The rise in home ownership rates that began in the mid-1990s has slowed markedly since early 2001, especially for African-Americans.
• Americans Are Borrowing More Than Ever Against Their Homes to Pay Other Expenses, Reinvesting Less Back Into Their Home Equity.
Households have relied more heavily than ever before on borrowing against the equity in their homes to help them pay their bills. This additional borrowing has allowed families to deal with skyrocketing costs such as health care and education during a period of stagnant labor market and wage growth.
• Families Own Less of Their Own Homes Than Ever Before.
During this business cycle, families have owned the smallest share of their own homes since the 1950s. Rapidly rising home values were outpaced by even faster growing debt.

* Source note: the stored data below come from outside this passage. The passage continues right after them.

Relaxed structures: BiSbTe3

One point defect at a time was put into BiSbTe3: Te vacancy (next to 6 Sb); Bi vacancy. The perfect cell has 30 atoms. Its lattice was held, and the atoms relaxed.

BiSbTe3 (C2/m), relaxed in PBE+D3(BJ) (Quantum ESPRESSO):
{"group": "C2/m", "cell": {"a": 7.498, "b": 4.329, "c": 20.1, "beta": 97.14}, "sites": [["Bi", "4i", 0.2009, 0, 0.6026], ["Sb", "4i", 0.1988, 0.5, 0.0967], ["Te", "2a", 0, 0, 0], ["Te", "2d", 0, 0.5, 0.5], ["Te", "4i", 0.1026, 0, 0.309], ["Te", "4i", 0.1059, 0.5, 0.8187]]}

A neutral Te vacancy (next to 6 Sb) in BiSbTe3 (C2/m), 30-atom cell, relaxed in PBE+D3(BJ) (Quantum ESPRESSO):
{"group": "C2/m", "cell": {"a": 7.498, "b": 12.987, "c": 20.1, "beta": 97.14}, "sites": [["Bi", "4i", 0.1992, 0, 0.6021], ["Bi", "8j", 0.2025, 0.3343, 0.6041], ["Sb", "4i", 0.2089, 0.5, 0.0928], ["Sb", "8j", 0.1909, 0.1608, 0.0922], ["Te", "2d", 0, 0.5, 0.5], ["Te", "4g", 0, 0.3337, 0], ["Te", "4h", 0, 0.1678, 0.5], ["Te", "4i", 0.0998, 0.5, 0.8232], ["Te", "4i", 0.1005, 0, 0.3045], ["Te", "8j", 0.1027, 0.334, 0.3088], ["Te", "8j", 0.1114, 0.1714, 0.8227]]}

A neutral Bi vacancy in BiSbTe3 (C2/m), 30-atom cell, relaxed in PBE+D3(BJ) (Quantum ESPRESSO):
29
Lattice="0 -7.498 0 6.4935 -3.749 0 2.1645 1.2497 19.9439" pbc="T T T"
Sb 6.449 -6.298 1.939
Sb 4.264 -2.513 1.939
Sb 2.143 -6.261 1.988
Te 6.431 -8.788 3.658
Te 4.294 -5.019 3.671
Te 2.099 -1.283 3.658
Te 4.302 -7.52 6.184
Te 2.132 -3.762 6.184
Te 6.428 -3.787 6.177
Bi 6.488 -6.303 8.045
Bi 2.187 -6.235 7.974
Bi 4.279 -2.477 8.045
Te 4.304 -5.013 9.927
Te 6.486 -8.802 10.021
Te 2.114 -1.229 10.021
Bi 4.48 -7.47 12.084
Bi 2.264 -3.632 12.084
Te 6.573 -6.064 13.678
Te 4.528 -2.523 13.678
Te 2.462 -6.077 14.072
Te 4.22 -5.062 16.143
Te 6.458 -8.725 16.208
Te 2.166 -1.292 16.208
Sb 4.306 -7.57 17.933
Sb 2.09 -3.733 17.933
Sb 6.606 -3.684 17.953
Te 6.429 -6.267 19.886
Te 4.28 -2.546 19.886
Te 8.607 -2.529 19.881

Relaxed structures: Ge5SnS5Se

Biaxial strain was applied to Ge5SnS5Se in the (10-10) plane. Positive strain is tensile. Indices refer to the conventional cell of the ordered crystal (P3m1). The atoms and the rest of the lattice relaxed, so that the only stress is the imposed one.

Ge5SnS5Se (P3m1), -1.5% biaxial strain in the (10-10) plane, relaxed in PBEsol (VASP) (doubtful: the cells may differ in a second way, such as a distortion that only some of them made, so their differences needn't come from the stated change):
{"group": "Cm", "cell": {"a": 6.811, "b": 3.767, "c": 19.042, "beta": 91.57}, "sites": [["Ge", "2a", 0.1469, 0.5, 0.6617], ["Ge", "2a", 0.151, 0.5, 0.1817], ["Ge", "2a", 0.3129, 0, 0.3413], ["Ge", "2a", 0.3231, 0, 0.8213], ["Ge", "2a", 0.4785, 0.5, 0.5015], ["S", "2a", 0.0155, 0, 0.2561], ["S", "2a", 0.0156, 0, 0.7361], ["S", "2a", 0.1814, 0.5, 0.4161], ["S", "2a", 0.348, 0, 0.5762], ["S", "2a", 0.3496, 0, 0.0967], ["Se", "2a", 0.1808, 0.5, 0.9025], ["Sn", "2a", 0.4969, 0.5, 0.0088]]}

Ge5SnS5Se (P3m1), -3% biaxial strain in the (10-10) plane, relaxed in PBEsol (VASP) (doubtful: the cells may differ in a second way, such as a distortion that only some of them made, so their differences needn't come from the stated change):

• Historic Increase in Mortgage Debt a Growing Factor in Historically High Personal Bankruptcies.
Mortgage debt has risen higher and faster than ever before during a business cycle, contributing to the economic distress of many families, reflected in record personal bankruptcy rates.
• Historically Low Interest Rates Not Offsetting the Historically High Borrowing.
Although historically low interest rates have helped increase home ownership, the historic level of borrowing more than offsets any gains made by the low interest rates.